Wednesday, January 09, 2008

Not Despising Small Things

The trip to Kansas seemed longer than usual. The flat landscape looks more monotonous in the winter without the prairie grass, wheat fields and sunflowers. I knew that it was important for me to visit this supporting church, four hundred miles from home, but it seemed like such a long trip to speak to a congregation of no more than fifty. Though they have been supporting our ministry for over thirty years, I wondered if my visit was really vital in the grand scheme of things. I’m not sure what the grand scheme is, but talking to a group of people in a city of 2,500 with one church for every 300 people is certainly different than living in Delhi, where there is one church for every half a million. To say I wasn’t “pumped” to speak at this church is an understatement. However, over the six-hour drive, my attitude changed. As I made my way on I-35 my mind went back to a period that seems, now, another lifetime.
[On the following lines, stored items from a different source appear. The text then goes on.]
  free  energy   TOTEN  =     -2610.93816072 eV

  energy  without entropy=    -2610.77775655  energy(sigma->0) =    -2610.85795863
```

The slab's point 4:

```
       N       E                     dE             d eps       ncg     rms          rms(c)
DAV:   1    -0.261091840383E+04   -0.26109E+04   -0.84034E-05  8655   0.532E-02    0.835E-01
DAV:   2    -0.261091826288E+04    0.14096E-03   -0.13412E-04 10185   0.236E-01    0.646E-01
DAV:   3    -0.261091826500E+04   -0.21243E-05   -0.13815E-03 14595   0.588E-01    0.136E-01
DAV:   4    -0.261091826321E+04    0.17933E-05   -0.50334E-04 13860   0.119E-01    0.145E-01
DAV:   5    -0.261091828118E+04   -0.17975E-04   -0.12030E-04  8820   0.215E-02    0.166E-01
DAV:   6    -0.261091833352E+04   -0.52332E-04   -0.12380E-05  6840   0.108E-01    0.196E-01
DAV:   7    -0.261091839954E+04   -0.66026E-04   -0.12704E-04  9225   0.190E-01    0.180E-01
DAV:   8    -0.261091833215E+04    0.67395E-04   -0.92139E-05  9660   0.112E-01    0.142E-01
DAV:   9    -0.261091826931E+04    0.62831E-04   -0.25184E-05  6735   0.977E-02    0.120E-01
DAV:  10    -0.261091819498E+04    0.74334E-04   -0.35174E-05  7905   0.118E-01    0.850E-02
DAV:  11    -0.261091817898E+04    0.16001E-04   -0.45840E-05  8115   0.312E-02
   1 F= -.26109182E+04 E0= -.26108370E+04  d E =-.162387E+00

  FREE ENERGIE OF THE ION-ELECTRON SYSTEM (eV)
  ---------------------------------------------------
  free  energy   TOTEN  =     -2610.91817898 eV

  energy  without entropy=    -2610.75579230  energy(sigma->0) =    -2610.83698564
```

For each point the relaxation's driver returned the following. Its force is the largest on a free atom, after the crystal's are taken off.

| Point | Energy (eV) | Work added back (eV) | Largest force (eV/Å) | Surface energy (J/m²) | Expected further fall (J/m²) | Electronic cycles |
| --- | --- | --- | --- | --- | --- | --- |
| 1 | −2610.6902 | 0.0033 | 0.531 | 2.6715 | 0.0227 | 35 |
| 2 | −2610.8668 | 0.0041 | 0.228 | 2.6563 | 0.0100 | 14 |
| 3 | −2610.8580 | 0.0050 | 0.258 | 2.6572 | 0.0099 | 8 |
| 4 | −2610.8370 | 0.0034 | 0.256 | 2.6588 | 0.0143 | 11 |

At the lowest point, γ = (E_slab + W − N e_crystal)/2A = (−2610.8668 + (0.0041) − 72 × (−36.69056))/(2 × 93.06) = 0.16580 eV/Å², or 2.656 J/m². The later steps didn't lower it. PET-MAD gave 2.742. The largest force on a held atom is 0.34 eV/Å. The relaxation was stopped before it finished, and a further step is expected to gain 0.010 J/m², so this is an upper bound.

The (010) slab at its lowest point in DFT, seen edge on from two directions, with vacuum above and below. The grey band spans the atoms that were held where the crystal has them.

To test the thickness, the same cut is relaxed in PET-MAD with more repeats and a deeper skin of free atoms, in the cut's own symmetry. It returned:

| Atoms | Thickness (Å) | Energy (eV) | Crystal's energy per atom (eV) | γ (J/m²) |
| --- | --- | --- | --- | --- |
| 72 | 11.02 | −590.3985 | −8.642356 | 2.7419 |
| 96 | 15.43 | −797.8108 | −8.642356 | 2.7422 |

Once relaxed it has Ga, Lu and W outermost. The atom that moved most is Ga 23, by 0.29 Å. The atoms are numbered in the order of VASP's output. In the table x and y lie in the face and z is the height above the slab's middle, all in Å. The move is from the atom's place in the crystal, and a positive outward move is away from the middle. Neighbours are counted out to the bonds' cutoffs.

| Atom | x | y | z | Move | Outward | Neighbours in the crystal, as cut and relaxed |
| --- | --- | --- | --- | --- | --- | --- |
| Ga 1 | 1.912 | 13.717 | −5.665 | 0.177 | +0.155 | 10, 7, 7 |
| Ga 2 | 1.634 | 11.174 | −5.788 | 0.279 | +0.278 | 9, 6, 6 |
| Ga 3 | 4.639 | 13.719 | −5.666 | 0.178 | +0.156 | 10, 7, 7 |
| Ga 4 | 4.924 | 11.181 | −5.801 | 0.293 | +0.291 | 9, 6, 6 |
| Ga 5 | 3.298 | 2.967 | −3.302 | 0.043 | −0.004 | 9, 9, 9 |
| Ga 6 | 3.024 | 0.499 | −3.349 | 0.065 | +0.043 | 10, 10, 10 |
| Ga 7 | −0.015 | 2.966 | −3.301 | 0.045 | −0.005 | 9, 9, 9 |
| Ga 8 | 0.267 | 0.498 | −3.349 | 0.062 | +0.043 | 10, 10, 10 |
| Ga 9 | 1.929 | 13.633 | −1.102 | held |  | 10, 10, 10 |
| Ga 10 | 1.617 | 11.158 | −1.102 | held |  | 9, 9, 9 |
| Ga 11 | 4.628 | 13.635 | −1.102 | held |  | 10, 10, 10 |
| Ga 12 | 4.944 | 11.158 | −1.102 | held |  | 9, 9, 9 |
| Ga 13 | 3.304 | 3.010 | 1.102 | held |  | 9, 9, 9 |
| Ga 14 | 2.992 | 0.535 | 1.102 | held |  | 10, 10, 10 |
| Ga 15 | −0.024 | 3.010 | 1.102 | held |  | 9, 9, 9 |
| Ga 16 | 0.293 | 0.534 | 1.102 | held |  | 10, 10, 10 |
| Ga 17 | 1.897 | 13.669 | 3.349 | 0.065 | +0.043 | 10, 10, 10 |
| Ga 18 | 1.623 | 11.201 | 3.302 | 0.043 | −0.004 | 9, 9, 9 |
| Ga 19 | 4.654 | 13.670 | 3.349 | 0.062 | +0.043 | 10, 10, 10 |
| Ga 20 | 4.936 | 11.202 | 3.301 | 0.045 | −0.005 | 9, 9, 9 |
| Ga 21 | 3.287 | 2.994 | 5.788 | 0.279 | +0.278 | 9, 6, 6 |
| Ga 22 | 3.009 | 0.451 | 5.665 | 0.177 | +0.155 | 10, 7, 7 |
| Ga 23 | −0.003 | 2.987 | 5.801 | 0.293 | +0.291 | 9, 6, 6 |
| Ga 24 | 0.282 | 0.449 | 5.666 | 0.178 | +0.156 | 10, 7, 7 |
| Lu 25 | 4.923 | 2.116 | −5.526 | 0.019 | +0.016 | 16, 11, 11 |
| Lu 26 | 1.639 | 2.143 | −5.571 | 0.067 | +0.061 | 16, 11, 11 |
| Lu 27 | 3.281 | 12.112 | −3.381 | 0.096 | +0.075 | 16, 16, 16 |
| Lu 28 | −0.005 | 12.042 | −3.416 | 0.112 | +0.110 | 16, 16, 16 |
| Lu 29 | 4.926 | 2.107 | −1.102 | held |  | 16, 16, 16 |
| Lu 30 | 1.640 | 2.115 | −1.102 | held |  | 16, 16, 16 |
| Lu 31 | 3.281 | 12.053 | 1.102 | held |  | 16, 16, 16 |
| Lu 32 | −0.005 | 12.061 | 1.102 | held |  | 16, 16, 16 |
| Lu 33 | 4.926 | 2.126 | 3.416 | 0.112 | +0.110 | 16, 16, 16 |
| Lu 34 | 1.640 | 2.056 | 3.381 | 0.096 | +0.075 | 16, 16, 16 |
| Lu 35 | 3.282 | 12.025 | 5.571 | 0.067 | +0.061 | 16, 11, 11 |
| Lu 36 | −0.003 | 12.052 | 5.526 | 0.019 | +0.016 | 16, 11, 11 |
| W 37 | 3.286 | 9.126 | −5.387 | 0.147 | −0.123 | 14, 10, 10 |
| W 38 | 1.639 | 7.028 | −5.536 | 0.044 | +0.026 | 14, 10, 10 |
| W 39 | 3.273 | 4.950 | −5.365 | 0.205 | −0.145 | 14, 10, 10 |
| W 40 | −0.010 | 9.125 | −5.376 | 0.152 | −0.134 | 14, 10, 10 |
| W 41 | 4.923 | 7.029 | −5.539 | 0.044 | +0.029 | 14, 10, 10 |
| W 42 | 0.007 | 4.946 | −5.367 | 0.201 | −0.143 | 14, 10, 10 |
| W 43 | 3.279 | 7.104 | −3.300 | 0.006 | −0.006 | 14, 14, 14 |
| W 44 | 1.640 | 4.946 | −3.314 | 0.018 | +0.008 | 14, 14, 14 |
| W 45 | 1.642 | 9.341 | −3.342 | 0.042 | +0.036 | 14, 14, 14 |
| W 46 | −0.002 | 7.101 | −3.297 | 0.011 | −0.009 | 14, 14, 14 |
| W 47 | 4.925 | 4.954 | −3.315 | 0.020 | +0.009 | 14, 14, 14 |
| W 48 | 4.919 | 9.340 | −3.340 | 0.041 | +0.034 | 14, 14, 14 |
| W 49 | 3.280 | 9.206 | −1.102 | held |  | 14, 14, 14 |
| W 50 | 1.642 | 7.063 | −1.102 | held |  | 14, 14, 14 |
| W 51 | 3.283 | 4.806 | −1.102 | held |  | 14, 14, 14 |
| W 52 | −0.003 | 9.196 | −1.102 | held |  | 14, 14, 14 |
| W 53 | 4.921 | 7.063 | −1.102 | held |  | 14, 14, 14 |
| W 54 | −0.003 | 4.806 | −1.102 | held |  | 14, 14, 14 |
| W 55 | 3.279 | 7.105 | 1.102 | held |  | 14, 14, 14 |
| W 56 | 1.641 | 4.962 | 1.102 | held |  | 14, 14, 14 |
| W 57 | 1.637 | 9.362 | 1.102 | held |  | 14, 14, 14 |
| W 58 | 0.000 | 7.106 | 1.102 | held |  | 14, 14, 14 |
| W 59 | 4.924 | 4.972 | 1.102 | held |  | 14, 14, 14 |
| W 60 | 4.924 | 9.362 | 1.102 | held |  | 14, 14, 14 |
| W 61 | 3.281 | 9.222 | 3.314 | 0.018 | +0.008 | 14, 14, 14 |
| W 62 | 1.642 | 7.065 | 3.300 | 0.006 | −0.006 | 14, 14, 14 |
| W 63 | 3.279 | 4.827 | 3.342 | 0.042 | +0.036 | 14, 14, 14 |
| W 64 | −0.005 | 9.214 | 3.315 | 0.020 | +0.009 | 14, 14, 14 |
| W 65 | 4.922 | 7.067 | 3.297 | 0.011 | −0.009 | 14, 14, 14 |
| W 66 | 0.002 | 4.828 | 3.340 | 0.041 | +0.034 | 14, 14, 14 |
| W 67 | 3.282 | 7.140 | 5.536 | 0.044 | +0.026 | 14, 10, 10 |
| W 68 | 1.635 | 5.042 | 5.387 | 0.147 | −0.123 | 14, 10, 10 |
| W 69 | 1.648 | 9.218 | 5.365 | 0.205 | −0.145 | 14, 10, 10 |
| W 70 | −0.002 | 7.139 | 5.539 | 0.044 | +0.029 | 14, 10, 10 |
| W 71 | 4.931 | 5.043 | 5.376 | 0.152 | −0.134 | 14, 10, 10 |
| W 72 | 4.914 | 9.222 | 5.367 | 0.201 | −0.143 | 14, 10, 10 |

These are the cut slab's bonds that have an atom within 2 Å of the outermost ones, with the same pairs of atoms after relaxing.

| Bond | Count | Mean and range as cut (Å) | Relaxed (Å) |
| --- | --- | --- | --- |
| Ga–Ga | 10 | 2.545 (2.49 to 2.70) | 2.594 (2.56 to 2.73) |
| Ga–W | 16 | 2.699 (2.54 to 2.84) | 2.812 (2.66 to 3.07) |
| Ga–Lu | 40 | 3.053 (2.88 to 3.33) | 3.094 (2.88 to 3.40) |
| Lu–Lu | 4 | 3.284 (3.28 to 3.29) | 3.285 (3.28) |
| Lu–W | 16 | 3.382 (3.15 to 3.61) | 3.422 (3.25 to 3.60) |
| W–W | 68 | 2.929 (2.69 to 3.29) | 2.864 (2.62 to 3.30) |

The surface stress f is the face's pull on the crystal along it. VASP printed these stresses for the slab's lowest point and then for the crystal, where a negative one is tension. x and y are those of the coordinates above, in which the surface cell's edges are (6.568, 0.000) and (−1.648, 14.168) Å.

```
  Direction    XX          YY          ZZ          XY          YZ          ZX
  in kB     -28.09975   -22.30978    -5.18592     0.26779     1.25805    -0.08836

  Direction    XX          YY          ZZ          XY          YZ          ZX
  in kB       5.00689     5.04283     5.63692     0.02367     0.00000     0.00000
```

With the slab's cell of 2443.7 Å³, and the 1230.6 Å³ that its atoms fill in the crystal, f = −0.01 (σ_slab V_slab − σ_crystal V_crystal)/2A in N/m. So f_xx = −0.01 × (−28.100 × 2443.7 − (5.007) × 1230.6)/(2 × 93.06) = 4.02 N/m, and likewise f_yy = 3.26 and f_xy = −0.03. Its principal values are 3.26 and 4.02 N/m. A positive value means that the face would shrink, and each is the mean of the slab's two sides.

At point 1, one step from the lowest, the slab's stress was:

```
  Direction    XX          YY          ZZ          XY          YZ          ZX
  in kB     -25.35400   -17.58403     4.18815     0.21133     0.54195     0.12450
```

That step changes a principal value by at most 0.62 N/m.

The error bar of this face's principal stresses, in N/m, is 0.620 for the last step. It leaves out the mesh, the thickness and the held atoms.

#### The (012) face

The slab has 72 atoms in 3 repeats of the crystal, and as cut is 13.7 Å thick between its outermost atoms, with 15.2 Å of vacuum. Its surface cell is 6.568 by 16.768 Å at 95.6°, with an area of 109.60 Å², and its k-mesh is 5×2×1. The cut breaks 6 Ga–Ga bonds, 24 Ga–Lu bonds, 4 Ga–W bonds, 20 W–W bonds and 4 Lu–W bonds in each surface cell. For speed the projectors are applied in real space, here and in the crystal's run. A symmetry turns one side into the other, so the slab has no dipole. The 36 atoms nearest the middle are held.

The crystal itself is calculated first, in a cell with the same surface vectors and a 5×2×9 mesh, so that errors of the mesh cancel. VASP printed:

```
  FREE ENERGIE OF THE ION-ELECTRON SYSTEM (eV)
  ---------------------------------------------------
  free  energy   TOTEN  =      -880.59012187 eV

  energy  without entropy=     -880.56487203  energy(sigma->0) =     -880.57749695

 POSITION                                       TOTAL-FORCE (eV/Angst)
 -----------------------------------------------------------------------------------
      3.30411      1.97329      1.95975         0.002248      0.005890      0.003665
      1.92908     14.48625      1.95832        -0.008353      0.012031      0.007486
      1.61658     12.38495      0.65082        -0.002248     -0.005890     -0.003665
      2.99161     -0.12801      0.65225         0.008353     -0.012031     -0.007486
     -0.02377      1.97329      1.95975        -0.003797      0.003200      0.001991
      4.62817     14.48736      1.95901         0.003373      0.003814      0.002373
      4.94446     12.38495      0.65082         0.003797     -0.003200     -0.001991
      0.29252     -0.12911      0.65156        -0.003373     -0.003814     -0.002373
      4.92583      0.04236      3.35406         0.003584     -0.009684     -0.006025
      3.28053     11.98011      2.99472        -0.001931      0.007583      0.004718
      1.64017      0.04937      3.35843         0.001931     -0.007583     -0.004718
     -0.00514     11.98713      2.99909        -0.003584      0.009684      0.006025
      3.27886      7.77900      0.38064         0.005573      0.029600      0.018418
      1.64087      3.63097      2.99121        -0.008072     -0.017567     -0.010931
      3.27983      8.39852      3.36194         0.008072      0.017567      0.010931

Thirty-seven years ago I pastored a church on the border of Texas and Mexico of less than one hundred people. It was my first pastorate and I tried to lead that little flock as though it was the largest church in town. We had revival meetings, VBS, pastor conferences and mission conferences. It was a full-service congregation with a budget that could barely pay their pastor, but we tried to compete in the religious marketplace in spite of our handicap.

I don’t remember every missionary that visited who us in Del Rio, but I do remember that anyone who visited had to make a special effort to come to our church. Del Rio is 150 miles west of San Antonio with little between but mesquite brush. No one passed through our town; it was a planned and deliberate journey. Though we didn’t have much to offer, in ways of accommodation, big honorariums or profound monthly support, those who came were appreciated. In hindsight, I’m embarrassed that I didn’t have more of a clue how to take better care of those who made the effort to minister to our little church. Sleeping in a camping trailer parked at the rear of the church was better than staying with some of the members of the church, but it was still hardly adequate accommodations for a visiting speaker.

As I pulled into the parking lot of the little Kansas church I noticed my attitude had a radical transformation. World evangelism is not just for the large and powerful churches with slick programs and big budgets, but for even the little churches stuck on the backside of the state…like the one I pastored in a dusty Texas many years ago.